CSG Result Analysis
Introduction
This notebook is a breakdown of results gathered from running tests on the implementation of the Combinatorial Geometry method in the OpenRT library. The following sections breakdown the way the tests were conducted and also the flow of the rest of this notebook.
The 3 Operations
By definition, constructive solid geometry is a method which allows to construct complex geometries using primitive operation and boolean set operations (Union, Difference, Intersection). Therefore, every test requires us to test each of these operations on the same exact load. In theory, the operation itself shouldn't have a drastic impact on the performance of the algorithm.
The 3 Algorithms
There are 3 variants of the CSG method implemented in OpenRT. The first is the naive and brute force implementation which we refer to as NaiCSG. The second is a variant that uses a Binary Space Partition tree in order to solve the visible surface problem but still naivly finds intersections inside the combinatorial geometry, which we will refer to as BinCSG. Lastly, we'll introduce our optimized algorithm which uses a binary space partition tree on the outside (solving the visible surface problem) and also inside each composite geometry in order to direct the rays towards the correct geometries, which we will refer to as OptiCSG. Every algorithm is checked for each operation - meaning a total of 9 simulations are conducted per test type.
The 3 Tests
We conduct 3 main tests. First, we check how the rendering time develops with respect to the complexity of the geometry. In this case, the complexity of the geometry is the number of polygons in the sphere meshes. The second tests are based on the reaction of the different algorithms to a different number of nested geometries while maitaining a relevantly similar viewport fill rate (how much of the image actually contains geometries). The third test gives us an idea of how the spatial distribution of the scene (how much of the viewport is actually filled) affects the times for each of the algorithms. This helps us grasp how much the view port fill percentage affects each of these algorithms individually; therefore, either confirming or denying our hypothesis.
Notebook Breakdown
There are a total of 4 sections (the first being this introduction). Section 2 focuses entirely on extracting data for each alogrithm and only comparing the time of the different operations.

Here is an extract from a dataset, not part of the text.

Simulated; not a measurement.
{"subject": "A step of wet etching: the Ge–Si bond of Ge(OSiH₃)₃–SiH₃, attacked in water by HF, with 3 further water molecules", "context": "The cluster is a free molecule that stands for one site of SiGe under its native oxide, with no lattice to hold it. The etchant is met in dilute HF. Clusters and etchants are crossed systematically, so this needn't be a workable etch, and one step's rate isn't a film's etch rate.", "cluster_smiles": "[SiH3][O][Ge:1]([O][SiH3])([O][SiH3])[SiH3:2]", "etchant_smiles": "[FH:3]", "numbered_atoms": "1 is the centre, 2 leaves it, and 3 or an atom like it attacks. Protons on N, O, S and halogens are free to move, so the names are of the starting forms.", "total_charge": 0, "method": {"search": "A learned potential (OrbMol-v2), with a correction for the solvent that we fitted to DFT, searched at random for the complexes, intermediates and saddles, with protons passing directly or by way of the other molecules. It kept only paths on which the named etchant breaks the named bond, though a water may bind the centre too, and which leave the cluster's other bonds whole. So an attack by another of the molecules, on another bond or on a capping group may be faster. Most of that search ran on a quicker network that we taught to copy the potential, which then refined the lowest. All structures are closed shells, so no path by way of radicals, or of the solid's own electrons and holes, was searched.", "structures_and_vibrations": "B3LYP-D4 in PySCF, in a C-PCM continuum of water with SMD's radii (but at least 2 Å for metals), then converged the lowest candidates, followed each saddle downhill to both its ends by relaxations in short steps, and gave the vibrations, by differences of its forces. Its basis is def2-SVP on H to F, and def2-TZVP on heavier atoms without the main groups' f functions, with diffuse functions on N, chalcogens and halogens. Every structure, vibration and energy here is from DFT or beyond. B3LYP-D4 can misjudge two unlike saddles by 30 kJ/mol against ωB97M-V, so one that it passed over may be lower in that method.", "energies": "Final energies are single points by PySCF, in the def2-TZVPD basis with density fitting, in SMD's continuum of water at 25 °C, with SMD18's radii for Br and I and at least 2 Å for each metal. Elements past Kr have def2's scalar-relativistic core potentials, and there is no other relativity, no spin–orbit coupling and no counterpoise correction. The second continuum is C-PCM, with 1.2 times the van der Waals radii (1.32 Å for H, and at least 2.4 Å for metals) and no surface tensions. The values in a vacuum are on the same structures. There most ions with two or more negative charges don't bind their last electrons, which only the basis holds in. CCSD(T) is a composite estimate of its basis limit in a vacuum, with ωB97M-V's solvation energy added: Hartree–Fock in quadruple zeta, MP2's correlation extrapolated from triple and quadruple zeta (both by PySCF), and Psi4's DLPNO-CCSD(T) less its local MP2 in triple zeta, with its normal cut-offs, but for a tight one on pairs and looser ones on triples. The bases are jun-cc-pV(n+d)Z for H, B to F and Al to Cl, cc-pwCVnZ for the d block, and aug-cc-pwCVnZ less its highest diffuse shell for the heavier p block, with core potentials from Cu on. The d block's outer cores and the heavier p block's d shells are correlated, and other cores are frozen. On 14 small reactions of ours, the local approximation was 0.014 eV (0.6% of their mean size) from canonical CCSD(T) on average, and at most 0.04 eV (3%), and bound every complex a little too weakly.", "charges_and_bond_orders": "Charges, Wiberg's bond orders (both in intrinsic atomic orbitals) and frontier levels are ωB97M-V's in SMD. Atoms are numbered by their lines in that point's own structure, and angles are in degrees.", "free_energies": "A free energy adds to each method's energy the zero-point and thermal terms of a rigid rotor and harmonic oscillator, with Grimme's free-rotor entropy for soft modes, at 1 mol/L. Each state is the lowest arrangement that was found for it, with no symmetry number or entropy of conformers, so values are for one bond. Changes of conformer and of hydrogen bonds, the moves of protons away from an intermediate's centre or within the reactants' and products' complexes, and a metal's uptake of water are all taken to be fast.", "barriers_and_rates": "The barrier is the largest rise in free energy along the path, from the separate reactants, their complex, or any intermediate that is reached before that rise's top. B3LYP-D4, with estimated thermal terms, judges which minima off the path are so reached, and in a few cases in 1,000 a near tie there changes the barrier by 10 to 40 kJ/mol. Rates are Eyring's, with no tunnelling or recrossing. The continuum is that of pure water at 25 °C at every temperature, which is a rough stand-in for a hot or concentrated bath, and its own entropy is counted in the energy. Bringing molecules together costs a gas's entropy here, so a barrier from the separate reactants probably grows too fast with temperature, by roughly 15 kJ/mol in 100 K, and these rates give no reliable activation energy."}, "known_errors": "These calculations missed their check against measurements, in every method. On 31 measured rates of molecules in water, ωB97M-V's barriers are 14 kJ/mol (18%) off on average, which is over a hundredfold in rate. It orders 50 of 53 clearly different pairs of molecules' rates rightly, but its differences are about as far off as the measured ones are large. Against 19 etch rates of Si, Ge and their compounds, each taken as one site's barrier, it's 29 kJ/mol (31%) off, and orders only 16 of 21 clear pairs rightly, so it doesn't predict selectivities. Its 22 activation energies are 30 kJ/mol (51%) too low on average. No molecule tested an oxidation, fluoride's attack on Si, or any bond of Si or Ge but Si–O, and nothing tested HfO₂, ZrO₂, a low-k film or any III–V compound but AlN. For bonds of Ge, ωB97M-V rightly makes SiGe slower than Si in TMAH, but with a barrier 40 kJ/mol (46%) too high. That of Ge in H₂O₂ is 57 (83%) too high, which wrongly makes it slower than Si there, though it really etches far faster. In our own tests, three new searches in place of the one, with a slightly earlier way of choosing the path, moved 102 barriers by 4 kJ/mol (6%) on average, 13 of them by over 10, and by at most 26. Converging and vibrating the structures again in a triple-zeta basis on every atom moved 21 smaller cases' barriers by 1.2 kJ/mol (1.4%) on average, and by at most 4. The forces leave out the grid's response. Adding it, on a finer grid, moved 34 structures' free energies by 0.3 kJ/mol on average (0.4% of a typical barrier), and by at most 3.", "separate_reactants": {"about": "The zero of every level is the cluster alone at 1 mol/L, and the etchant together with its waters at 1 mol/L, each in the continuum.", "cluster": {"centre": "Ge3", "centre's_charge": 1.32, "centre's_neighbours": [{"atoms": "Ge3–Si4", "group": "SiH₃, which leaves", "length_ang": 2.385, "bond_order": 0.91, "charge": 0.48}, {"atoms": "Ge3–O2", "group": "O(Si)", "length_ang": 1.792, "bond_order": 0.72, "charge": -0.98, "hydrogen_bonds_accepted": 0, "angle_from_the_leaving_atom": 114}, {"atoms": "Ge3–O5", "group": "O(Si)", "length_ang": 1.792, "bond_order": 0.73, "charge": -0.98, "hydrogen_bonds_accepted": 0, "angle_from_the_leaving_atom": 114}, {"atoms": "Ge3–O7", "group": "O(Si)", "length_ang": 1.791, "bond_order": 0.72, "charge": -0.98, "hydrogen_bonds_accepted": 0, "angle_from_the_leaving_atom": 114}], "highest_filled_eV": -10.519, "lowest_empty_eV": 0.756}, "etchant_with_its_waters": {"molecules": "HF + 3 H₂O", "highest_filled_eV": -11.694}}, "mechanism": "direct: no adduct of the new group was found to lie on the path", "lowest_path_found": [{"point": "the reactants' complex", "molecules": "GeSi₄H₁₂O₃ + HF + 3 H₂O", "free_energy_at_25_C_kJ_per_mol": {"ωB97M-V": 26.8, "PBE0-D3(BJ)": 27.0, "r²SCAN-D4": 25.7, "LC-ωPBE-D3(BJ)": 27.8, "ωB97M-V in C-PCM": 32.3}, "energy_without_thermal_terms_by_ωB97M-V_kJ_per_mol": -34.3, "centre": "Ge3", "centre's_charge": 1.3, "centre's_neighbours": [{"atoms": "Ge3–Si8", "group": "SiH₃, which leaves", "length_ang": 2.392, "bond_order": 0.9, "charge": 0.48}, {"atoms": "Ge3–O2", "group": "O(Si)", "length_ang": 1.803, "bond_order": 0.71, "charge": -0.95, "hydrogen_bonds_accepted": 1, "angle_from_the_leaving_atom": 114}, {"atoms": "Ge3–O4", "group": "O(Si)", "length_ang": 1.795, "bond_order": 0.71, "charge": -0.95, "hydrogen_bonds_accepted": 1, "angle_from_the_leaving_atom": 119}, {"atoms": "Ge3–O6", "group": "O(Si)", "length_ang": 1.79, "bond_order": 0.73, "charge": -0.97, "hydrogen_bonds_accepted": 0, "angle_from_the_leaving_atom": 114}]}, {"point": "saddle 1", "what": "Between the two ends of its descents, Ge3–F9 forms, Ge3–Si8 breaks, H27 moves from O10 to O11, H28 moves from O11 to Si8, H30 moves from F9 to O12 and H31 moves from O12 to O10.", "unstable_mode_per_cm": "1244i", "that_mode_mostly_changes": ["O11–H28", "Si8–H28"], "free_energy_at_25_C_kJ_per_mol": {"ωB97M-V": 196.2, "PBE0-D3(BJ)": 192.0, "r²SCAN-D4": 168.1, "LC-ωPBE-D3(BJ)": 199.6, "ωB97M-V in C-PCM": 200.2}, "energy_without_thermal_terms_by_ωB97M-V_kJ_per_mol": 145.7, "centre": "Ge3", "centre's_charge": 1.53, "centre's_neighbours": [{"atoms": "Ge3–Si8", "group": "SiH₄, which leaves", "length_ang": 2.62, "bond_order": 0.43, "charge": 0.54}, {"atoms": "Ge3–O2", "group": "O(Si)", "length_ang": 1.778, "bond_order": 0.73, "charge": -0.96, "hydrogen_bonds_accepted": 0, "angle_from_the_leaving_atom": 136}, {"atoms": "Ge3–O4", "group": "O(Si)", "length_ang": 1.838, "bond_order": 0.6, "charge": -1.0, "hydrogen_bonds_accepted": 0, "angle_from_the_leaving_atom": 87}, {"atoms": "Ge3–O6", "group": "O(Si)", "length_ang": 1.788, "bond_order": 0.71, "charge": -0.96, "hydrogen_bonds_accepted": 0, "angle_from_the_leaving_atom": 110}, {"atoms": "Ge3–F9", "group": "F", "length_ang": 1.888, "bond_order": 0.43, "charge": -0.59, "hydrogen_bonds_accepted": 1, "angle_from_the_leaving_atom": 79}], "other_changing_bonds": [{"atoms": "Si8–H28", "length_ang": 1.753, "bond_order": 0.43}, {"atoms": "O10–H27", "length_ang": 1.586, "bond_order": 0.16}, {"atoms": "O11–H28", "length_ang": 1.417, "bond_order": 0.23}]}, {"point": "the products' complex", "molecules": "GeSi₃H₁₁O₄F + SiH₄ + 2 H₂O", "free_energy_at_25_C_kJ_per_mol": {"ωB97M-V": 1.3, "PBE0-D3(BJ)": 23.7, "r²SCAN-D4": 2.3, "LC-ωPBE-D3(BJ)": 10.7, "ωB97M-V in C-PCM": 5.8}, "energy_without_thermal_terms_by_ωB97M-V_kJ_per_mol": -56.6, "centre": "Ge3", "centre's_charge": 1.77, "centre's_neighbours": [{"atoms": "Ge3–Si8", "group": "SiH₄, which leaves", "length_ang": 4.168, "bond_order": 0, "charge": 0.57}, {"atoms": "Ge3–O2", "group": "O(Si)", "length_ang": 1.773, "bond_order": 0.74, "charge": -0.97, "hydrogen_bonds_accepted": 0}, {"atoms": "Ge3–O4", "group": "O(Si)", "length_ang": 1.771, "bond_order": 0.73, "charge": -0.96, "hydrogen_bonds_accepted": 0}, {"atoms": "Ge3–O6", "group": "O(Si)", "length_ang": 1.791, "bond_order": 0.7, "charge": -0.96, "hydrogen_bonds_accepted": 1}, {"atoms": "Ge3–F9", "group": "F", "length_ang": 1.848, "bond_order": 0.49, "charge": -0.6, "hydrogen_bonds_accepted": 0}, {"atoms": "Ge3–O11", "group": "OH₂", "length_ang": 1.99, "bond_order": 0.42, "charge": -0.68, "hydrogen_bonds_accepted": 0}]}], "barrier": {"at_25_C_kJ_per_mol": {"ωB97M-V": 196.2, "PBE0-D3(BJ)": 192.0, "r²SCAN-D4": 168.1, "LC-ωPBE-D3(BJ)": 199.6, "ωB97M-V in C-PCM": 200.2}, "range_over_the_methods_kJ_per_mol": 32.1, "that_range_as_percent_of_ωB97M-V's_barrier": 16, "by_ωB97M-V_it_runs": "from the separate reactants to saddle 1", "its_parts_by_ωB97M-V_kJ_per_mol": {"energy_in_a_vacuum": 135.0, "the_continuum": 10.7, "zero_point_energy": -2.9, "thermal_enthalpy": -0.4, "minus_T_times_entropy": 53.8}, "the_same_rise_by_the_structures'_B3LYP-D4_kJ_per_mol": 207.5}, "rates": [{"celsius": 25, "barrier_by_ωB97M-V_kJ_per_mol": 196.2, "log10_of_the_rate_per_second_with_1_mol_per_L_of_etchant": {"ωB97M-V": -21.6, "PBE0-D3(BJ)": -20.8, "r²SCAN-D4": -16.7, "LC-ωPBE-D3(BJ)": -22.2, "ωB97M-V in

Section 3 is focused on processing the data and comparing the mean time of each algorithm to the other. The last section works on modeling the time complexities to close representations and finally drawing conclusion on the performance.
Hardware Specifications
All tests were ran on a Macbook Pro 13" 2017
- Processor: 2,3 GHz Dual-Core Intel Core i5
- Memory: 8 GB 2133 MHz LPDDR3
- Graphics Card: Intel Iris Plus Graphics 640 1536 MB
Geometry Complexity & Rendering Times
NaiCSG
The naive algorithm essentially brute-forces its way through the hidden surface problem. For each ray, it iterates over all geometries in the scene and picks the closest intersection. Therefore if a scene contains 100 geometries and we have a 2000x2000px image (not a lot by today standards). A total of 400.000.000 intersections will be checked before the image is finally rendered.